Cyber-physical systems (CPS) integrate sensing, computing, and control to improve infrastructure performance, focusing on economic goals like performance and safety. However, they often neglect potential human-centered (or ''social'') benefits. Cyber-physical-social infrastructure systems (CPSIS) aim to address this by aligning CPS with social objectives. This involves defining social benefits, understanding human interactions with each other and infrastructure, developing privacy-preserving measurement methods, modeling these interactions for prediction, linking them to social benefits, and actuating the physical environment to foster positive social outcomes. This paper delves into recognizing dyadic human interactions using real-world data, which is the backbone to measuring social behavior. This lays a foundation to address the need to enhance understanding of the deeper meanings and mutual responses inherent in human interactions. While RGB cameras are informative for interaction recognition, privacy concerns arise. Depth sensors offer a privacy-conscious alternative by analyzing skeletal movements. This study compares five skeleton-based interaction recognition algorithms on a dataset of 12 dyadic interactions. Unlike single-person datasets, these interactions, categorized into communication types like emblems and affect displays, offer insights into the cultural and emotional aspects of human interactions.

Figures (6)

• Figure 1: Situation of work within CPSIS annaswamy_control_nodate.
• Figure 2: Sample depth data of 12 interactions.

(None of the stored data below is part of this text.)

Q: What does r2SCAN ΔSCF on r2SCAN+rVV10 geometries give for a C atom (bonded to 3 H and Pt; C-Pt 2.05 Å; one of 2 alike) of intact adsorbed Pt(MeCp)Me3 on bare Pnma-NiSi(010) (shortest cell edge along b) (adsorbed at an areal density of 0.89/nm²) (remark: not checked against measurements; the thin slab distorts; the surface is metastable, as it has a lower form; partly dissociated, with a bond stretched by over 18%; at best metastable, as a reacted form is lower)?
A: The C 1s binding energy shift relative to C bonded to 3 H and Pt in gas-phase MeCpPtMe3, with the work function of the adsorbate-free surface added is -0.58 eV, the initial-state part of the C 1s shift (relative to C bonded to 3 H and Pt in gaseous Pt(MeCp)Me3, after adding the adsorbate-free surface's work function) is 1.45 eV and the final-state (screening) part of the C 1s shift (relative to C bonded to 3 H and Pt in gaseous Pt(MeCp)Me3, after adding the adsorbate-free surface's work function) is -2.03 eV.

Q: What does RPBE//rev-vdW-DF2 give for the reaction SiCH3* → CH3* + Si* on Si-terminated MnP-type RhSi(011) (axes b < a < c) (remark: not checked against measurements)?
A: The surface reaction energy ΔE, each adsorbate in its own cell is -0.15 eV.

Q: What does DFT-r2SCAN give for a defect pair of Si-site B and Si-site P in beta-Si<sub>3</sub>N<sub>4</sub> (minimum-energy configuration at every charge state) (remark: not checked against measurements)?
A: The V<sub>rel</sub> (q = +1, E<sub>F</sub> = VBM) is -9.8 Å3 and the relaxation volume (charge state +1, electron reservoir at the CBM) is -7.5 Å3.

Q: What does DFT-PBEsol give for wurtzite-structure Al<sub>0.75</sub>Sc<sub>0.25</sub>N containing 4.17 at.% zinc and 4.17 at.% zirconium relative to total cations (zero stress, single Al<sub>32</sub>Sc<sub>12</sub>Zr<sub>2</sub>Zn<sub>2</sub>N<sub>48</sub> SQS, monodomain state) (remark: not checked against measurements)?
A: The elastic modulus C11 is 296 GPa, the elastic modulus C12 is 145 GPa, the elastic modulus C13 is 130 GPa, the elastic modulus C33 is 205 GPa and the elastic modulus C44 is 91 GPa.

From left to right and top to bottom: Waving in, thumbs-up, waving, pointing, showing measurements, hugging, laughing, arm crossing, nodding, writing circles in the air, holding palms out, and twirling or scratching hair.
• Figure 3: The testbed includes (a) the Azure Kinect 221cm above ground and tilted 37 degrees downward, (b) a 218.5cm $\times$ 180.5cm interaction area that is set 262cm away from the sensing module to ensure full view, in (c) an open indoor testbed location.
• Figure 4: The features extracted from skeletons are (a) 32 joints, (b) angles defined by three joints, and (c) distances that connect two joints.
• Figure 5: Overall structure of the deep learning models, which includes the input layer (depends on the considered model), model-specific layers, two fully connected layers containing 32 and 12 neurons respectively, and the output layer with softmax activation function.